* **Directions**: Below this line is the material. Write out only its lines from the one containing "The (10-11) surface" through the one containing "Within r2SCAN, Cu₂ZnSiTe₂S₂", both kept, exactly.

Start of Source material

DFT (PBEsol) run on CoNi₂Si₆ (Immm), (100) surface plane, 7.6 Å film (remark: doubtful) finished: DOS within ~0.2 eV of EF = 0.236 states/eV per atom
r2SCAN meta-GGA run on ZnCdIn₄S₈ (F-43m) finished: conduction-band effective mass = 0.14 m_0
PET-OMat-S (machine-learned potential) run on GeSi₅N₈ (R-3m), neutral silicon vacancy (6-fold site), 28-atom cell, from the pure elements finished: ΔEf = 8.55 eV
DFT (PBE) run on Zn₂Hg₂S₃Se (Pmm2) finished: computed largest eigenvalue gap in the neighborhood of the Fermi level = 0.269 eV, computed energy gap between occupied and unoccupied states = 0.269 eV
revTPSS run on PtPdTe₂S₂ (Pm), neutral sulfur-on-tellurium antisite (9-fold site), 24-atom cell, from the pure elements (remark: doubtful: it includes the strain energy of another functional's geometry) finished: ΔEf = 0.25 eV
DFT (PBEsol) run on BiSbTa₂Se₈, 2D sheet finished: WF = 5.60 eV
DFT-LDA run on TiMoNH (R3m) (remark: doubtful: it includes the strain energy of another functional's geometry) finished: ΔEf = -1.02 eV atom⁻¹
DFT (PBEsol) run on Ta₂Se (P4/nmm) finished: cell parameter a = 3.359 Å, lattice constant c = 9.852 Å, mass per unit volume = 13.17 g/cm^3, nearest-neighbor distance averaged over all atoms = 2.713 Å, minimum interatomic distance = 2.664 Å; vs experiment: a = 3.375, c = 9.832 Å
MACE-MPA-0+D3(BJ) (machine-learned potential) run on In₄Se₃S (P3m1), neutral indium vacancy (site 2 of 4), 32-atom cell, from the pure elements finished: ΔEf = 2.11 eV
PET-OMAD-S (machine-learned potential) run on RuIr3Ni2Si3 (P3m1), Ag substituting for Ir (next to 3 Ni, 1 Ru and 6 Si), 1 in 12 finished: substitutional energy = 1.60 eV
HSE06@PBE run on ZrO2 (P42/nmc), (100) surface, 5.4 Å film finished: electron affinity (EA) = 1.65 eV; vs experiment: ZrO2 (phase not stated): electron affinity 2.5 eV
r2SCAN meta-GGA run on PtNiSi₂ (Pmc2₁), (010) surface plane, 11.7 Å film finished: surface energy σ = 2.20 J/m^2
DFT (PBEsol) run on Cd₄ZnS₃Se₂ (Cm) finished: atomic volume = 24.8 Å^3/atom
DFT (PBEsol) run on MnS (R-3m) finished: highest spin magnetic moment among all atomic sites = 4.038 Bohr magnetons; vs experiment: MnS (α, Fm-3m): ordered moment 5 μB (for Mn, low temperature, neutron diffraction)
DFT (PBEsol) run on pyrite-type nickel disulfide (Pa-3) finished: cell parameter a = 5.520 Å, mass per unit volume = 4.849 g/cm^3, nearest-neighbor distance averaged over all atoms = 2.162 Å, minimum interatomic distance = 2.083 Å; vs experiment: a = 5.69 Å (pyrite, single crystal), density 4.45 g/cm³ (pycnometry)
r2SCAN meta-GGA run on bcc tantalum, neutral tantalum self-interstitial, 32-atom cell, from the pure elements finished: ΔEf = 6.94 eV
HSE06@PBE run on InGaN₂ (P3m1), (11-20) surface plane, 8.4 Å film finished: computed energy gap = 1.70 eV; vs experiment: In0.5Ga0.5N (alloy, wurtzite, P63mc): band gap 1.75 eV (film, 295 K, optical absorption)
WC run on InAlAsSb (R3m) finished: DOS within ~0.4 eV of EF = 0.056 states/eV per atom
DFT-LDA run on Sb₈Se₅S₇ (Pm) finished: harmonic average of the effective mass of holes over crystal directions = 0.639 m_0
vdW-DF-C09 run on Zr₃MoN₄ (P-6m2), hafnium-for-zirconium substitution (site 2 of 2), 1 in 12 finished: DOS within ~0.4 eV of EF = 0.527 states/eV per atom
rSCAN run on Nb₂O₅ (niobium pentoxide) (Pmmn) finished: computed direct gap Eg,dir = 3.303 eV; vs experiment: Nb2O5 (orthorhombic, Pbam): band gap 3.5 eV
DFT (PBE) run on CoAg (P-6m2), (11-20) surface plane, 9.3 Å film (remark: doubtful) finished: spin polarization around the Fermi energy = -71.80 %
DFT (PBEsol) run on Ba₃NiTa₂O₉ (barium nickel tantalate) (P-3m1), neutral tantalum self-interstitial, 30-atom cell (remark: doubtful: the moment doesn't fit the electron count, so bands are partly filled on this k-mesh) finished: M_tot per cell = 1.148 Bohr magnetons, highest spin magnetic moment among all atomic sites = 1.326 Bohr magnetons
DFT (PBEsol) run on Li2FeCl4 (Cmmm), neutral Fe-on-Li antisite, 28-atom cell, from the pure elements finished: ΔEf = 3.51 eV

Simulation summary

* monoclinic Ta4Zr2C5Si [Pm, No. 6], neutral carbon-site vacancy (VC) (site 4 of 5), 24-atom cell: HSE density of states within about 0.4 eV of the Fermi energy 0.261 states/eV per atom
* orthorhombic Sc4Sb3Se [Pmm2, No. 25]: HSE density of states within about 0.4 eV of the Fermi energy 0.315 states/eV per atom
* orthorhombic Rh2Cd5 intermetallic [Pbam, No. 55], neutral argon interstitial defect (Ar(i)), 28-atom cell: r2SCAN+SOC density of states within about 0.4 eV of the Fermi energy 0.348 states/eV per atom
* tetragonal lanthanum rhodium gold arsenide (La2Rh4AuAs3) [P-4m2, No. 115]: HSE (remark: doubtful: the average over energy may be far from the value at the Fermi level itself, and can even change the other way) density of states within about 0.4 eV of the Fermi energy 0.387 states/eV per atom
* tetragonal iron cobalt tin nitride (Fe2CoSnN) [P4/mmm, No. 123], neutral cobalt on the tin site (CoSn), 30-atom cell: r²SCAN density of states within about 0.4 eV of the Fermi energy 0.612 states/eV per atom, spin polarization P close to the Fermi level -42.65 %, total magnetization of the cell 32.03 Bohr magnetons, maximum atom-resolved spin moment 2.438 Bohr magnetons
* orthorhombic Sr2MgAg3Bi4 intermetallic [C222, No. 21], sodium incorporated on the strontium sublattice (NaSr), 1 in 6: HISS density of states within about 0.4 eV of the Fermi energy 0.118 states/eV per atom
* monoclinic hafnium zirconium titanium nitride (HfZrTi4N6) [Cm, No. 8]: AM05 density of states within about 0.4 eV of the Fermi energy 0.401 states/eV per atom
* Pd6Sb2P [P31m], neutral Sb-on-Pd antisite (12-fold site), 27-atom cell: r²SCAN density of states within about 0.4 eV of the Fermi energy 0.413 states/eV per atom
* monoclinic YNi4Cu8 intermetallic [C2/m, No. 12], neutral copper-site vacancy (VCu) (10-fold site), 26-atom cell: r²SCAN density of states within about 0.4 eV of the Fermi energy 0.625 states/eV per atom
* trigonal vanadium molybdenum gallium carbide (VMo3Ga2C2) [P3m1, No. 156], neutral molybdenum on the vanadium site (Mo(V)), 32-atom cell: r²SCAN density of states within about 0.4 eV of the Fermi energy 0.565 states/eV per atom
* trigonal titanium disilicide [P3_212, No. 153], molybdenum incorporated on the silicon sublattice (MoSi), 1 in 18: rMS-RPBEl density of states within about 0.4 eV of the Fermi energy 0.463 states/eV per atom
* Sc4RuAg3 [P4/mmm], neutral Sc vacancy (13-fold site), 32-atom cell: GGA-PBEsol density of states within about 0.4 eV of the Fermi energy 0.846 states/eV per atom
* monoclinic PtHf3S4Te4 [P2/m, No. 10], neutral tellurium-site vacancy (VTe) (site 2 of 2), 24-atom cell: LDA density of states within about 0.4 eV of the Fermi energy 0.376 states/eV per atom
* tetragonal SrMg6Al2 intermetallic [P4/mmm, No. 123], neutral boron interstitial defect (B(i)), 72-atom cell: HSE density of states within about 0.4 eV of the Fermi energy 0.358 states/eV per atom
* MnFeCu2Te4 [P-42m]: N12 (remark: not the ground state) density of states within about 0.4 eV of the Fermi energy 0.757 states/eV per atom, spin polarization P close to the Fermi level -2.64 %, maximum atom-resolved spin moment 2.813 Bohr magnetons, MCA energy (positive for easy-axis anisotropy) 0.453 meV per atom, magnetocrystalline anisotropy energy density (positive for an easy axis) 3.201 MJ/m³, orbital moment m_orb of the most strongly magnetic element 0.081 Bohr magnetons
* Ba3SnN [P63/mmc], neutral Sn vacancy, 30-atom cell: optPBE-vdW density of states within about 0.4 eV of the Fermi energy 0.707 states/eV per atom
* tetragonal strontium rhodium silicide (SrRh4Si3) [P4/mmm, No. 123]: MVS density of states within about 0.4 eV of the Fermi energy 0.348 states/eV per atom
* MgNiSi3 [I4mm]: HSE density of states within about 0.4 eV of the Fermi energy 0.283 states/eV per atom
* monoclinic strontium palladium nickel arsenide (Sr2PdNiAs4) [Pm, No. 6], silver incorporated on the palladium sublattice (AgPd), 1 in 4: BLYP (remark: doubtful: the average over energy may be far from the value at the Fermi level itself, and can even change the other way) density of states within about 0.4 eV of the Fermi energy 0.417 states/eV per atom
* Ti2NiAl3 [P63/mmc]: GGA-PBEsol density of states within about 0.4 eV of the Fermi energy 0.926 states/eV per atom, spin polarization P close to the Fermi level -7.08 %, Voigt–Reuss–Hill shear modulus 95.31 GPa, isotropic Young's modulus in the Voigt–Reuss–Hill (VRH) scheme 230.9 GPa, elastic stiffness constant C11 257.2 GPa, elastic stiffness constant C12 57.05 GPa
* trigonal tungsten aluminum nitride (W5AlN6) [P3m1, No. 156]: HISS density of states within about 0.4 eV of the Fermi energy 0.449 states/eV per atom
* CrSnO4 [I-4m2]: optB88-vdW density of states within about 0.4 eV of the Fermi energy 0.288 states/eV per atom, spin polarization P close to the Fermi level 98.55 %, maximum atom-resolved spin moment 1.932 Bohr magnetons
* tetragonal ScCoIn5 intermetallic [P4/mmm, No. 123], neutral indium-site vacancy (VIn) (11-fold site), 28-atom cell: HSE density of states within about 0.4 eV of the Fermi energy 0.356 states/eV per atom
* LaRhSn3 [I4mm], neutral B interstitial, 25-atom cell: optB88-vdW density of states within about 0.4 eV of the Fermi energy 0.403 states/eV per atom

Ba3MgTa2O9 (P-3m1) (ion: O, by: vacancy, charge: 0, directions: 3) was studied in r²SCAN (on a learned potential's structures, which DFT didn't relax again where its forces were small, with any size correction from that potential's own relaxations), where its activation barrier for 3D O migration via the vacancy mechanism (cell charge q = 0) equals 3.28 eV.
Within r2SCAN, the (001) face of Zr₃NiAs₂ (Pnma, No. 62) (spin-restricted) is found to have an E_surf of 1.7 J m-2.
Within r²SCAN+U, HfZr7Mo8O32 (I-42m) is found to have a mean atomic volume of 11 Å3/atom.
Within r²SCAN+U, CaFe₂(PO₄)₂ (P2₁/c, No. 14) is found to have a calculated density of 3.73 g cm⁻³ and a formation energy with respect to competing phases of 7 meV per atom.
KZn2(BO3)Cl2 (R32) was studied in HSE06, where its mean atomic volume equals 21 Å3/atom.
Within r2SCAN, NiNbO₄ (C2/m, No. 12) is found to have an E_f of -2.1 eV atom⁻¹.
rhombohedral perovskite BiAlO₃ was studied in r²SCAN, of the electrons alone, at long wavelengths, where its optical index n equals 2.330 and its birefringence Δn equals 0.062.
PbSnTe2 (P4/mmm) was studied in the study of doping limits (r²SCAN+rVV10, against HSE06's band edges), where its p-type Fermi-level pinning energy above the valence-band maximum equals -0.83 eV and its n-type Fermi-level limit below E_C equals 0.38 eV.
YInS₃ (P2₁/m, No. 11) was studied in an optimally tuned hybrid (PBE-based, with a spin-orbit correction), where its calculated smallest vertical gap minus fundamental gap at the optimally tuned hybrid level equals 0.00 eV.
Er₂TeS₂ (Immm, No. 71) was studied in r²SCAN+rVV10, where its E_f equals -2.2 eV atom⁻¹.
LaGaOSe2 (Pca21) was studied in HSE06, where its calculated minimum direct band gap equals 2.61 eV and its calculated band gap with SOC equals 2.46 eV.
Within HSEsol, Cu₂Ga₂Se₃S (C2, No. 5) is found to have a net magnetization of 0.0 μ_B/atom.
Within r²SCAN+rVV10, BaLaTe₄ (C2/m, No. 12) is found to have a calculated density of 6.05 g cm⁻³, a formation energy with respect to competing phases of 36 meV per atom, an atomization energy per atom of 4.25 eV atom⁻¹ and a density of states at the Fermi energy of 0.36 per eV per atom.
MgTi₅Ga₃ (P6₃/mcm, No. 193) was studied in r2SCAN, where its mean atomic volume equals 16 Å3/atom.
GaGeSe (R3̄m, No. 166) was studied in DD-RSH-CAM with spin-orbit coupling, where its calculated E_gap equals 1.2 eV.
Within r²SCAN, against HSE06's band edges, substitutional As on the F site (AsF) in BaGa(BO₃)F₂ (P6₃/m, No. 176) is found to have a defect emission peak energy of 2.74 eV and a defect capture barrier E_b (classical) of 1.88 eV.
SrHg₁₆Cd₁₅O₃₂ (C2/m, No. 12) was studied in r²SCANh, where its calculated band gap with SOC equals 1.90 eV, its calculated density equals 8.75 g cm⁻³ and its formation energy with respect to competing phases equals 3 meV per atom.
The (110) face of Zn₃BeTe₄ (P4̄3m, No. 215) was studied in r²SCAN+rVV10, where its E_surf equals 0.5 J m-2.
Within RPA, on RPBE's structures, the (110) face of TbPdGa₂ (Cmcm, No. 63) is found to have a CO adsorption energy E_ads calculated within the random-phase approximation (RPA) of -0.83 eV.
HgCo(SeCN)₄ (I4̄, No. 82) was studied in r²SCAN+rVV10 (remark: the magnetic order is undecided), where its maximum local moment m_max equals 2.38 μ_B, its saturation magnetization equals 0.12 T and its energy of the lowest non-ferromagnetic order relative to the ferromagnetic state equals 0.0 meV per magnetic atom.
The (10-11) surface of PrIr3B2 (P6/mmm) was studied in RPA, on RPBE's structures, where its hydrogen adsorption energy in the random phase approximation equals -0.79 eV.
Interstitial As in AgCuHgSnTe4 (I-4) was studied in the study of a defect (r²SCAN, against HSE06's band edges), where its defect formation energy E_f (E_F at midgap, most favorable chemical potentials) equals 2.37 eV and its energy to form the interstitial from its elemental reservoir at a mid-gap Fermi level equals 2.37 eV.
Within PBEsol, Ta₅Ga₃ (I4/mcm, No. 140) is found to have a calculated density of 14.16 g cm⁻³, a formation energy with respect to competing phases of 10 meV per atom and a density of states at the Fermi energy of 0.56 per eV per atom.
Ta2Te (P4/nmm) was studied in LDA, where its bulk modulus B_0 equals 77 GPa.
Within r2SCAN, Cu₂ZnSiTe₂S₂ (Fmm2, No. 42) is found to have a mean atomic volume of 22 Å3/atom.
Within r2SCAN, MnSc₂₄Se₂₄S₂₃ (P1, No. 1) (remark: the magnetic order is undecided) is found to have a maximum local moment m_max of 4.15 μ_B, a saturation magnetization of 0.04 T and an energy of the lowest non-ferromagnetic order relative to the ferromagnetic state of -1 meV per magnetic atom.
BeCdGe₂P₄ (I4̄, No. 82) was studied in r²SCAN+rVV10, where its net magnetization equals 0.0 μ_B/atom.
Sr₅MgNb₃₆O₉₆ (C2, No. 5) was studied in HSE06, where its calculated band gap with SOC equals 3.39 eV.
A neutral Te vacancy in Pb3SnTe4 (P4/mmm) was studied in r²SCAN+rVV10, where its total magnetic moment change ΔM upon vacancy formation equals 0.00 μ_B.
K₂PtAs₂ (Cmcm, No. 63) was studied in r2SCAN, where its E_f equals -0.6 eV atom⁻¹.
Within r2SCAN, BeTe (F4̄3m, No. 216) is found to have a G of 43 GPa and an elastic modulus of 103 GPa.
Zr₃CP (Cmcm, No. 63) was studied in r2SCAN, where its surface energy of the most stable facet and termination equals 1.77 J m-2 and its WF of the most easily formed facet in its most stable termination equals 3.60 eV.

End of Source material

* **Solution for this problem**:
The (10-11) surface of PrIr3B2 (P6/mmm) was studied in RPA, on RPBE's structures, where its hydrogen adsorption energy in the random phase approximation equals -0.79 eV.
Interstitial As in AgCuHgSnTe4 (I-4) was studied in the study of a defect (r²SCAN, against HSE06's band edges), where its defect formation energy E_f (E_F at midgap, most favorable chemical potentials) equals 2.37 eV and its energy to form the interstitial from its elemental reservoir at a mid-gap Fermi level equals 2.37 eV.
Within PBEsol, Ta₅Ga₃ (I4/mcm, No. 140) is found to have a calculated density of 14.16 g cm⁻³, a formation energy with respect to competing phases of 10 meV per atom and a density of states at the Fermi energy of 0.56 per eV per atom.
Ta2Te (P4/nmm) was studied in LDA, where its bulk modulus B_0 equals 77 GPa.
Within r2SCAN, Cu₂ZnSiTe₂S₂ (Fmm2, No. 42) is found to have a mean atomic volume of 22 Å3/atom.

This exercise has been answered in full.